Texas Attorney General Ken Paxton has filed a complaint in federal court against the United States, State Department and the International Rescue Committee, seeking a stay of federal plans to settle any Syrian refugees in his state.
In court papers, Paxton said that he has learned that “on or about Thursday, December 3, or Friday, December 4, a group of Syrian refugees are scheduled to arrive in Texas.”
He said that the International Rescue Committee intends to help resettle the refugees in Dallas. Paxton said that the Refugee Act of 1980 requires that the federal government “shall consult regularly” with state and local governments and private nonprofit voluntary agencies concerning the intended distribution of refugees and the government has failed to do so.
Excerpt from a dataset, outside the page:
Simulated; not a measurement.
{"material": "amorphous Sn₇₆Zn₁₃Ge₁₁ oxide", "nominal_atomic_percent": {"Ge": 3.83, "O": 65.16, "Sn": 26.48, "Zn": 4.53}, "how_its_cells_were_made": "The learned potential PET-MAD-S 1.6 cooled 6 melts of about 100 atoms (starting temperature 3300 to 3900 K) at 73 to 85 K/ps, with its pressure corrected to DFT's, to 45% of their starting temperature, and then to 300 K in a few ps. VASP, in r²SCAN+rVV10 without spin, then relaxed each glass's atoms and volume at 0 K. Springs kept the hot anions from pairing. So fast a quench leaves more disorder than a real glass has, and the composition may really crystallise or unmix.", "cell": "Number 2 of 6. One cell's values scatter about the glass's.", "atoms_in_the_cell": {"Ge": 4, "O": 65, "Sn": 26, "Zn": 5}, "structure": {"method": "A learned potential's quench, last relaxed in r²SCAN+rVV10 by our DFT code.", "cubic_cell_side_angstrom": 10.922, "positions_angstrom": {"Ge": [[10.89, 3.25, 6.6], [1.48, 10.14, 1.29], [3.88, 8.81, 10.64], [0.78, 6.07, 5.71]], "O": [[8.62, 1.49, 6.5], [3.65, 7.9, 4.13], [2.74, 2.74, 4.4], [4.26, 5.7, 7.45], [1.9, 9.01, 2.58], [6.65, 2.6, 7.72], [5.62, 2.41, 5.02], [2.83, 0.18, 4.66], [9.45, 6.55, 9.87], [4.72, 9.91, 0.87], [0.11, 2.66, 2.83], [2.32, 6.12, 2.36], [4.05, 7.22, 0.48], [4.59, 4.88, 2.35], [3.1, 7.97, 9.11], [7.75, 6.52, 0.93], [10.87, 3.8, 10.86], [5.83, 0.91, 2.1], [8.58, 3.76, 1.75], [3.54, 4.76, 10.03], [0.22, 1.67, 5.67], [0.83, 7.51, 0.57], [5.53, 10.28, 4.48], [2.97, 10.56, 8.36], [9.1, 0.93, 9.27], [8.49, 9.0, 10.32], [5.87, 7.8, 2.72], [3.6, 5.3, 5.03], [9.64, 3.86, 5.39], [9.77, 8.18, 2.74], [7.16, 4.82, 6.5], [6.04, 2.94, 0.6], [7.83, 7.39, 7.66], [2.39, 9.8, 10.79], [0.88, 7.54, 4.47], [3.69, 1.98, 10.41], [7.66, 9.35, 2.09], [8.38, 5.7, 3.95], [6.53, 0.2, 9.78], [10.2, 6.51, 6.41], [1.92, 6.98, 6.78], [5.51, 8.15, 6.63], [0.89, 1.35, 10.33], [6.33, 5.75, 9.56], [8.69, 0.88, 1.53], [1.29, 4.45, 6.52], [1.82, 0.82, 1.99], [0.61, 9.79, 6.23], [8.49, 10.44, 4.49], [0.82, 2.34, 8.07], [5.72, 0.0, 6.96], [8.28, 10.02, 7.12], [8.03, 2.68, 3.87], [9.7, 3.72, 7.8], [3.5, 2.17, 7.15], [0.12, 9.13, 8.82], [3.15, 9.06, 6.34], [8.4, 3.74, 9.99], [0.73, 5.07, 4.13], [10.66, 10.04, 0.95], [7.65, 7.87, 4.82], [2.57, 3.45, 1.65], [5.46, 8.37, 9.53], [0.1, 10.69, 3.87], [10.33, 5.53, 1.98]], "Sn": [[4.42, 6.35, 9.3], [1.32, 1.42, 3.99], [4.26, 3.75, 0.59], [9.68, 4.17, 3.43], [6.87, 9.42, 5.78], [7.5, 7.41, 9.59], [10.37, 8.32, 10.42], [7.43, 0.8, 8.09], [2.66, 4.47, 3.47], [2.47, 1.49, 8.86], [7.9, 7.31, 2.77], [9.85, 10.9, 5.89], [4.43, 1.04, 5.67], [5.81, 9.9, 2.55], [8.31, 6.35, 6.03], [10.1, 2.63, 9.39], [4.17, 6.86, 2.44], [0.99, 2.48, 1.01], [1.98, 9.23, 4.64], [7.29, 2.29, 2.08], [9.15, 5.09, 0.34], [1.73, 8.92, 7.8], [9.4, 10.23, 2.67], [0.57, 7.09, 2.49], [3.92, 7.09, 6.0], [7.43, 2.97, 5.77]], "Zn": [[3.32, 4.07, 6.64], [5.23, 0.92, 0.08], [7.21, 4.26, 8.54], [8.22, 10.88, 10.78], [4.75, 9.5, 7.95]]}}, "density": {"method": "The volume that VASP's r²SCAN+rVV10 gave after the learned potential's quench.", "known_error": "It was 4% from the measured density (root mean square) in 45 oxide glasses and dense films.", "g_per_cm3": 6.05}, "thermal_conductivity": {"method": "Calculated by the harmonic theory of Allen and Feldman, in r²SCAN+rVV10 without spin, by our plane-wave PAW DFT code. That relaxed the cell's atoms again at its volume, to 0.003 eV/Å, and found its force constants by perturbation theory, at 500 eV and Γ. They were interpolated to 4×4×4 wavevectors, with the long-ranged forces of the Born charges. A mode's diffusivity sums its couplings to the others by the heat flux, and we gave that sum's delta function a Gaussian's standard deviation of 1.1 meV, which is four spacings of the lower half of the modes. The modes have Bose–Einstein statistics, and the structure is frozen at every temperature. Anharmonicity, the long free paths of sound waves, any electrons' heat and a film's interfaces are left out.", "known_error": "It usually reads low, and it failed its check on films. For about 55 bulk oxide glasses at room temperature, it gave a median 0.8 of the measured value, and 0.65 to 1.1 for eight in ten. About a quarter of those were measured as diffusivities, which we multiplied by our own heat capacities. For 19 oxide and nitride films the median was 0.8 too, but that range was 0.5 to 1.6, and it predicted the changes between one laboratory's films no better than assuming none. In–Zn and In–Ga–Zn oxides read 0.45 to 0.75, and no oxide of Hf or Zr could be checked. Other temperatures are nearly unchecked, and the cold values can be much lower still, as Si₃N₄'s was at 100 K.", "at_300_k_w_per_m_k": 0.739, "along_x_y_and_z_at_300_k_w_per_m_k": [0.653, 0.796, 0.768], "by_temperature_w_per_m_k": {"100 K": 0.413, "150 K": 0.543, "200 K": 0.633, "250 K": 0.695, "300 K": 0.739, "400 K": 0.794, "500 K": 0.824, "600 K": 0.842}}, "dielectric_response": {"method": "Perturbation theory in r²SCAN+rVV10 by our DFT code, on a shifted 2×2×2 mesh, with the ions' part from the harmonic modes at Γ. One soft mode can dominate that part in a cell.", "known_error": "These weren't themselves checked against measurements. In 356 oxide cells both constants were a median 2% above those of a method in VASP, whose static constant erred by about 25% against measured oxides. That one was 1.6 to 1.8 times too high for five of nine films with much La or Zr, and only 0.4 to 0.6 of the four highest measured constants, those of Nb₂O₅, SrTa₂O₆, LaLuO₃ and a bismuth borate.", "electronic_dielectric_constant": 4.1, "static_dielectric_constant": 13.6, "mean_born_charges_e": {"Ge": 3.76, "O": -2.02, "Sn": 4.04, "Zn": 2.27}}, "run_times": ["r²SCAN+rVV10 relaxation, perturbation theory with a field and Allen–Feldman sums in our DFT code (100 atoms): 498 s on 16 vCPUs (AMD EPYC)."]}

“While Texans are compassionate to our core, and take in more refugees than any other state, significant security concerns have been raised about President Obama’s plans to admit 10,000 Syrian refugees this fiscal year, nationwide,” Paxton said in a statement. “The federal government’s stated inability to run effective background checks on these refugees, entering the United States from one of the world’s most potent hotbeds of terrorism, puts all Texans at risk.”
Paxton said the federal government has not fulfilled their burden to consult with Texas ahead of the refugee relocation.
“The point of this lawsuit is not about specific refugees, it is about protecting Texans by ensuring that the federal government fulfills its obligation to properly vet the refugees and cooperate and consult with the state,” he said.
The International Rescue Committee said in a statement that it has “worked in coordination with Texas officials for 40 years.”
“Refugees are victims of terror, not terrorists, and the families we help have always been welcomed by the people of Texas,” it said. “The IRC acts within the spirit and letter of the law, and we are hopeful that this matter is resolved soon.”
Legal experts say that the federal government has broad discretion concerning who gets to come into the country and that the states cannot block their borders, although they can make things more complicated.
Supporters of the refugees say that Paxton misunderstands federal law.
“The state is itself failing to ‘cooperate’ with the federal program and the local agencies,” said Omar Jadwat of the ACLU’s Immigrants’ Right Project yesterday when Texas threatened legal action.
“The provision the state is relying on doesn’t say cooperation is a one-way street — that the state calls the shots and others fall in line,” Jadwat said. “It talks about various entities, including the state, cooperating ‘with one another.’ If that’s not happening here, it’s because of the state’s immoral, illegal and unconstitutional policy of discriminating on the basis of national origin — not because of any failure of the agencies to do their part.”